Mustache March is nearly over, I hope all of you enjoyed it as much as I did. I've been sporting my PowerStache this month not in a salute to the Hulkmaster Terry "Hulk" Hogan (like so many people assume), but instead to the greatest car-movie actor ever, Burt Reynolds.
Quiet down, Steve McQueen fans.
Burt Reynolds has appeared in many a car-centric movie, most of them in the heyday of The Burt, the late 70s into the early 80s. The most well known of the films is certainly Smokey and the Bandit, released in 1977. Burt is The Bandit, a well-known scofflaw hired to guide a shipment of Coors from Texas to Georgia, without being intercepted by the law and only a short time to get there. The Burt pilots a big-block 1977 Trans Am used to block for his partner Snowman who is driving the truck filled with the beer. I'll leave out the rest of the plot because the vehicular madness is all that matters.
Smokey and the Bandit is a great watch with plenty of tire frying. The cool thing for me about this movie is that my college professor who taught me most of what I know about racing engines and design, actually helped build the engines used in the Bandit's Trans Am in the movie. They were actually Big Block Chevrolets, not the Pontiac engines used in most Trans Ams of those years.
Another Burt feature of choice is The Cannonball Run, released in 1981.
In this speed packed 95 minutes of film, Burt Reynolds and Dom Deluise race a modified Dodge Tradesman ambulance in the Sea-to-Shining Sea road race known as The Cannonball Run. The same ambulance was actually raced in the 1979 running of the Cannonball and driven by director Hal Needham and racer turned writer Brock Yates. Yates is also credited to being the inventor of the Cannonball Run. In 1971 he and his crew ran the very first Cannonball Run in protest to the ever tightening regulations and automotive political correctness of the time. The race has spun off many copies such as the Gumball 3000 and The Bull Run.

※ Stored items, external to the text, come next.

At the r2SCAN level, AlB2-type YB2 in P6/mmm shows a phonon-limited resistivity at 300 K along the most conductive direction (r2SCAN) of 14.11 μΩ-cm, a r2SCAN electrical resistivity anisotropy ratio (max/min) of 1.11, a ρph(77 K) from Ziman's formula with r2SCAN of 1.00 μΩ-cm, a phonon-limited (1/ρ)(dρ/dT) at T = 300 K from r2SCAN of 0.48 % per K, a Drude mean free time of electrons at 300 K from the r2SCAN functional of 12.4 fs and a ħω_p (r²SCAN) of 5.21 eV.
At the r2SCAN level, TiWTc2 in Fm-3m shows a phonon-limited resistivity at 300 K along the most conductive direction (r2SCAN) of 7.73 μΩ-cm, a r2SCAN electrical resistivity anisotropy ratio (max/min) of 1, a ρph(77 K) from Ziman's formula with r2SCAN of 0.82 μΩ-cm, a phonon-limited (1/ρ)(dρ/dT) at T = 300 K from r2SCAN of 0.388 % per K, a τ_Drude(300 K) of 34.2 fs and a ħω_p (r²SCAN) of 4.30 eV.
At the r2SCAN level, MgZnSi in F-43m shows a phonon-limited resistivity at 300 K along the most conductive direction (r2SCAN) of 78.96 μΩ-cm, a r2SCAN electrical resistivity anisotropy ratio (max/min) of 1, a ρph(77 K) from Ziman's formula with r2SCAN of 12.02 μΩ-cm, a phonon-limited (1/ρ)(dρ/dT) at T = 300 K of 0.37 % per K, a Drude mean free time of electrons at 300 K from the r2SCAN functional of 23.7 fs and a ħω_p (r²SCAN) of 1.62 eV.
At the r2SCAN level, ScPd3Au in Cmmm shows a phonon-limited resistivity at 300 K along the most conductive direction (r2SCAN) of 7.12 μΩ-cm, a r2SCAN electrical resistivity anisotropy ratio (max/min) of 2, a ρph(77 K) from Ziman's formula with r2SCAN of 1.51 μΩ-cm, a phonon-limited (1/ρ)(dρ/dT) at T = 300 K from r2SCAN of 0.357 % per K, a Drude mean free time of electrons at 300 K from the r2SCAN functional of 32.4 fs and a ħω_p (r²SCAN) of 4.11 eV.
At the r2SCAN level, Y3InN in Pm-3m shows a phonon-limited resistivity at 300 K along the most conductive direction (r2SCAN) of 25.14 μΩ-cm.
According to r2SCAN, BaSn5 in P6/mmm has a phonon-limited resistivity at 300 K along the most conductive direction (r2SCAN) of 40.73 μΩ-cm.
At the r2SCAN level, BaNiSi3 in I4mm shows a phonon-limited resistivity at 300 K along the most conductive direction (r2SCAN) of 21.42 μΩ-cm, a r2SCAN electrical resistivity anisotropy ratio (max/min) of 2.41, a ρph(77 K) from Ziman's formula with r2SCAN of 3.27 μΩ-cm, a phonon-limited (1/ρ)(dρ/dT) at T = 300 K from r2SCAN of 0.382 % per K, a Drude mean free time of electrons at 300 K from the r2SCAN functional of 8.8 fs and a ħω_p (r²SCAN) of 4.58 eV.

There are other car movies featuring The Burt, none worth menioning as much as the two mentioned above. Smokey and the Bandit II was the same as the first one, they just replaced the cargo of beer with an elephant. I also recommend seeing Stroker Ace, because it features a score by the Charlie Daniel's band, who I will also pay tribute to, come Decembeard.
So it is, come the Month of the Mustache, that we salute you, Burt. May Tom Selleck never overcome your glory (eventhough he is cool).